According to a study by Dee Smythe, a professor in the Department of Public Law at the University of Cape Town, our country has one of the lowest conviction rates for sexual crimes. About 150 women report being raped to the police in South Africa daily. Fewer than 30 of the cases will be prosecuted, and no more than 10 will result in a conviction. That is an overall conviction rate of 4% to 8% reported cases.
Other crimes also have low conviction rates. According to the 2019 annual report of the National Prosecuting Authority (NPA), prosecution rates for serious offenses have been as low as 2%. And more worryingly, there is a sustained decrease in the number of cases that are being referred to the NPA for prosecution. This means that most cases of serious crimes fall apart at the point of investigation due to numerous factors including insufficient resources available to the law enforcement, police corruption and unwillingness to cooperate on the part of witnesses. This much has been admitted by the police minister, who lamented the involvement of police officers in serious crimes, as well as the necessity to capacitate law enforcement agencies. The lack of cooperation by witnesses is a direct result of the failures of law enforcement and the criminal justice system as perpetrators of crime are given short sentences or not convicted at all, posing a threat to those who might have testified against them.
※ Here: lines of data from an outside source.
With r2SCAN, we obtain for monoclinic O$_6$SiZr$_2$ (C2/c) an energy of formation of -3.45 eV/atom. Calculations on orthorhombic lutetium nickel silicide LuNi$_4$Si (Cmmm) with r2SCAN yield an energy of formation of -0.60 eV/atom. With r2SCAN, we obtain for Heusler CoGa$_2$Mn an energy of formation of -0.13 eV/atom. With r²SCAN+D4, we obtain for tetragonal BF$_3$ (P4$_1$2$_1$2) an energy of formation of -3.00 eV/atom. Calculations on rhombohedral H$_6$NiO$_6$Sn (R3) with r²SCAN+U+rVV10 yield an energy of formation of -1.29 eV/atom. Calculations on monoclinic scandium tantalum nitride Sc$_3$Ta$_2$N$_6$ (C2/m) with r2SCAN yield an energy of formation of -1.73 eV/atom. Calculations on triclinic (H$_3$O)Cl·H$_2$O (P1) with optB86b-vdW yield an energy of formation of -0.96 eV/atom. With r2SCAN, we obtain for rhombohedral lithium zirconium oxide Li$_8$ZrO$_6$ (R$\bar{3}$) an energy of formation of -2.38 eV/atom. When it is measured, the formation enthalpy is -3564.8 kJ/mol (298 K). With HSEsol, we obtain for orthorhombic Br$_4$Cs$_2$I$_2$Pd (Cmmm) an energy of formation of -1.05 eV/atom. With HSEsol, we obtain for orthorhombic silver indium bromide AgInBr$_2$ (Cmcm) an energy of formation of -0.54 eV/atom. Calculations on orthorhombic copper tungsten oxide Cu$_2$WO$_4$ (Fmm2) with r2SCAN yield an energy of formation of -1.49 eV/atom. With r2SCAN, we obtain for CeY2Pt3 (Cmcm) an energy of formation of -1.29 eV/atom. With r²SCAN+rVV10, we obtain for kesterite Ag$_2$GeSe$_4$Zn an energy of formation of -0.37 eV/atom. Calculations on orthorhombic La$_2$Cu$_2$Tl intermetallic (Cmmm) with PBE yield an energy of formation of -0.30 eV/atom. Calculations on orthorhombic uranium oxide UO$_2$ (Cmc2$_1$) with r²SCAN+U yield an energy of formation of -3.47 eV/atom. When UO2 (uraninite, Fm-3m) is measured, the formation enthalpy is -1085 kJ/mol (298.15 K, combustion calorimetry). Calculations on monoclinic Ag$_2$O$_4$SiZn (Pc) with PBE yield an energy of formation of -1.40 eV/atom.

Simulation summary

At the PET-MAD, in a cluster expansion on structures that the potential relaxed and DFT didn't level, rhombohedral Y<sub>2</sub>Zn<sub>15</sub>Al<sub>2</sub> intermetallic (space group R-3m, No. 166) (pair: Al Zn) (remark: not scaled to DFT) shows a chemical ordering energy from a cluster expansion fitted to a machine-learning potential and rescaled to DFT of 8 meV/atom.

crystal; symmetry; functional; remark; energy of formation [eV per atom]
Mg-Zr compound Mg7Zr; Fm-3m, #225; DFT-PBE; -; 0.05
InAg3Se2; Pmmm; DFT-r2SCAN; doubtful: it includes the strain energy of another functional's geometry; 0.16
magnesium zirconium titanium oxide Mg2ZrTiO6; Pmm2, #25; TPSS; doubtful: it includes the strain energy of another functional's geometry; -2.80
MgPbBi2; P4/mmm; DFT (LDA); -; -0.04
Hf2 S2 Se1 Te1; P3m1, #156; PBE+D3(BJ); -; -1.37
calcium zinc oxide CaZnO2; R3m, #160; DFT-r2SCAN; -; -2.21
GaAl4As5; R3m; DFT (LDA); -; -0.47
Ag-Sn compound Ag2Sn3; P-3m1, #164; DFT-PBEsol; doubtful: it includes the strain energy of another functional's geometry; 0.07
gadolinium hafnium antimonide Gd4HfSb9; P4/n, #85; PBE+U; -; -0.62
Al4 C1 Hf8 N3; P-3m1, #164; DFT-PBEsol; -; -1.09
MgHgZn3S5; R3m; DFT (LDA); -; -0.82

The failures of law enforcement are the heart of mob justice. For example, in the Vaalbank case, one of the people who was stoned to death was a 53-year-old man who had initially been arrested by the police and then later released due to insufficient evidence. However, members of the community later found the remains of the little girl in the man’s pit toilet, resulting in him and two of his associates being stoned to death. Had the police thoroughly investigated when the man was initially arrested, all three people would still be alive. And this is the case with many cases of mob justice, where communities usually begin by reporting cases to the police and ward councillors multiple times before ultimately taking the law into their own hands.
The effects of mob justice on communities are devastating. Not only does violence beget violence, but those who participate and witness the mob attacks are traumatised. At times, children participate in the violent attacks, resulting in them being scarred for life. One of the residents of Zandspruit who witnessed the horrific multiple murders of suspected criminals two years ago, stated that she started suffering from post-traumatic stress disorder (PTSD) after the said incident that shocked the country. Having witnessed a young man being beaten to within an inch of his life and then doused with petrol after a tyre was placed around his neck.
I know too well the nightmares that haunt those who have the misfortune of watching a mob mete out is version of punishment and justice. It’s unimaginable trauma to which no-one must be condemned. But unless there is improvement in policing, better prosecution and an increase in conviction rates for serious crimes, this trauma will continue to permeate the atmosphere like coiling miasma. And more people will die.